Here are the 6-month charts for both silver and gold once again---and not a thing has changed since I posted Monday's charts in yesterday's column, as both are still in overbought territory.
Once again I was bowled over by the fourth withdrawal from SLV in the last six business days. If anyone has any explanation other than "acute physical silver shortage," I'd love to hear it.
I was not amused by the price action in the precious metals yesterday. I'm always suspicious of future price events in the metals themselves when there is counterintuitive action in the shares. Maybe I'm just imaging things, but this overbought situation has to be resolved, so I doubt that we'll have to wait much longer for some sort of resolution.

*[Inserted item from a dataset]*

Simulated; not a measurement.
{"formula": "VO(PO4)", "space_group": "P4/n", "property": "one free layer's structure and bands, and the energy to peel it off the crystal", "method": {"name": "r²SCAN+rVV10, with HSE06 for the gap that is marked so", "program": "dft", "known_error": "In our tests its exfoliation energies lay within the wide scatter of measurements for three crystals and 35% under the one measurement for a fourth, the gaps of 11 monolayers were on average a fifth narrower than tunnelling spectra give on a substrate (which itself narrows them), and the ionisation energies of three dichalcogenides were within 0.15 eV of the usual values on a substrate, so that with the narrow gaps their affinities came out 0.4 to 0.6 eV too large, while wide-gap BN's ionisation energy was 1.5 eV too small. Those tests were all without HSE06."}, "notes": ["The layer's values leave out spin–orbit coupling.", "The layer was relaxed with about 14 Å of vacuum between its images, keeping its symmetry, and wasn't tested for distortions or unstable vibrations. Its cell is converged to about 0.3% by its stress, with any steps made between relaxations in fixed cells.", "The space group and the ground state are the bulk crystal's, as are the sizes of the errors in the later notes, though their warnings about the method hold for the layer too.", "The remaining notes are on the crystal's structure and ground state.", "The gap in r²SCAN+rVV10 is typically 20 to 30% too narrow, by our tests."], "caution": "Some of these results are doubtful; see the notes after them.", "values": {"exfoliation_energy_meV_per_Å2": 22.7, "exfoliation_energy_meV_per_atom": 61, "layer_band_gap_eV": 1.98, "layer_gap_is_direct": false, "layer_least_direct_gap_eV": 2.22, "layer_valence_top_at": "Γ", "layer_conduction_bottom_at": "M", "layer_band_gap_hse06_eV": 3.3, "layer_ionisation_energy_eV": 8.05, "layer_electron_affinity_eV": 6.07, "layer_magnetic_order": "none", "layer_thickness_between_outermost_nuclei_Å": 2.15, "layer_strain_when_freed_percent": -0.2, "layer_spacing_in_the_crystal_Å": 4.16, "shortest_contact_between_layers_Å": 2.59}, "structure": {"free_layer": {"layer_group_in_its_standard_setting": "p4/nmm", "cell": {"a": 6.147, "b": 6.147, "gamma": 90.0}, "columns": ["element", "x", "y", "height_Å"], "atoms": [["V", 0.5, 0.5, -0.474], ["V", 0.0, 0.0, 0.474], ["P", 0.0, 0.5, 0.0], ["P", 0.5, 0.0, 0.0], ["O", 0.0, 0.0, -1.077], ["O", 0.2012, 0.5, -0.912], ["O", 0.5, 0.2012, -0.912], ["O", 0.5, 0.7988, -0.912], ["O", 0.7988, 0.5, -0.912], ["O", 0.0, 0.2988, 0.912], ["O", 0.0, 0.7012, 0.912], ["O", 0.2988, 0.0, 0.912], ["O", 0.7012, 0.0, 0.912], ["O", 0.5, 0.5, 1.077]], "relaxed_in": "r²SCAN+rVV10"}, "bulk_crystal": {"origin_choice": 2, "cell": {"a": 6.16, "c": 4.156}, "sites": [["V", "2c", 0.25, 0.25, 0.1235], ["P", "2a", 0.25, 0.75, 0], ["O", "2c", 0.25, 0.25, 0.7458], ["O", "8g", 0.0487, 0.7272, 0.7844]], "relaxed_in": "r²SCAN+rVV10", "starting_structure": "a calculated one from the Materials Project"}}, "ground_state": {"method": "r²SCAN+rVV10", "program": "dft", "energy_above_hull_meV_per_atom": 21, "magnetic_order": "none"}, "notes_on_the_results": {"notes": ["Where the edges lie is less sure than the gap, since other valleys may come close.", "In HSE06, by the DFT code, at the same positions and without spin–orbit coupling, the layer's gap is 3.30 eV, indirect by 0.31 eV. The crystal's gap in HSE06 is 3.10 eV.", "The shortest contact between the crystal's layers is V–O, which may be partly a chemical bond, unlike those in the van der Waals crystals of our tests.", "The remaining notes are on the crystal's structure and ground state.", "The crystal lies 21 meV per atom above another structure of this formula, one from the Materials Project in space group P4/n too but with its atoms arranged differently."]}, "run_times": {"this_property": ["r²SCAN+rVV10 single point, 4 runs (14 atoms): from 6 s (112 k-points) to 20 s (16 k-points, cell with vacuum) on 4 vCPUs (AMD EPYC), summing to 46 s.", "r²SCAN+rVV10 single point, 6 runs (14 atoms, 112 k-points): 5 to 11 s each on 16 vCPUs (AMD EPYC), summing to 43 s.", "r²SCAN+rVV10 relaxation in a fixed cell, 3 runs (14 atoms, 16 k-points, cell with vacuum): from 44 s (8 steps) to 70 s (6 steps) on 16 vCPUs (AMD EPYC), summing to 2.8 min.", "r²SCAN+rVV10 single point with band energies (14 atoms, 16 k-points, bands at 30 k-points, cell with vacuum): 6 s on 16 vCPUs (AMD EPYC).", "r²SCAN+rVV10 single point with band energies (14 atoms, 16 k-points, bands at 14 k-points, cell with vacuum): 29 s on 4 vCPUs (Intel Xeon).", "HSE06 single point with band energies, 2 runs (14 atoms): 11 s (54 k-points, bands at 1 k-point) and 45 s (16 k-points, bands at 2 k-points, cell with vacuum) on 16 vCPUs (AMD EPYC).", "Together these used 77 vCPU-minutes."]}}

As I write this paragraph, the London open is about 20 minutes away. As has been the case recently, all four precious metals got sold down in morning trading in the Far East on their Wednesday. And also like yesterday, all four are rallying into the London open, but all have a ways to go to get back to unchanged from Tuesday's close in New York. Volumes are already pretty heavy in both metals. There is some roll-over action in silver, but even the net volume is pretty chunky for this time of day and, not that it matters, the dollar index is trading ruler flat.
We've got three more trading days in the July silver contract before it goes off the board on Monday. All the big boys have to be out by the end of trading on Thursday, with the balance of the traders on Friday. Monday is First Notice Day, but I would think that the CME Group will have the delivery numbers up on Friday evening EDT.
And as I prepare to send today's column out the door, the London market has been open an hour. The tiny rallies going into London open all got sold down---and all four precious metals are back to more or less where they started at, or before, the London open. Volumes in both gold and silver are higher than I like to see, especially considering the lack of price action. The dollar index is still trading flat from its close in New York yesterday afternoon.
That's all I have for today---and nothing will surprise me from a price perspective when I power up my computer later this morning.
Enjoy your day---and I'll see you here tomorrow.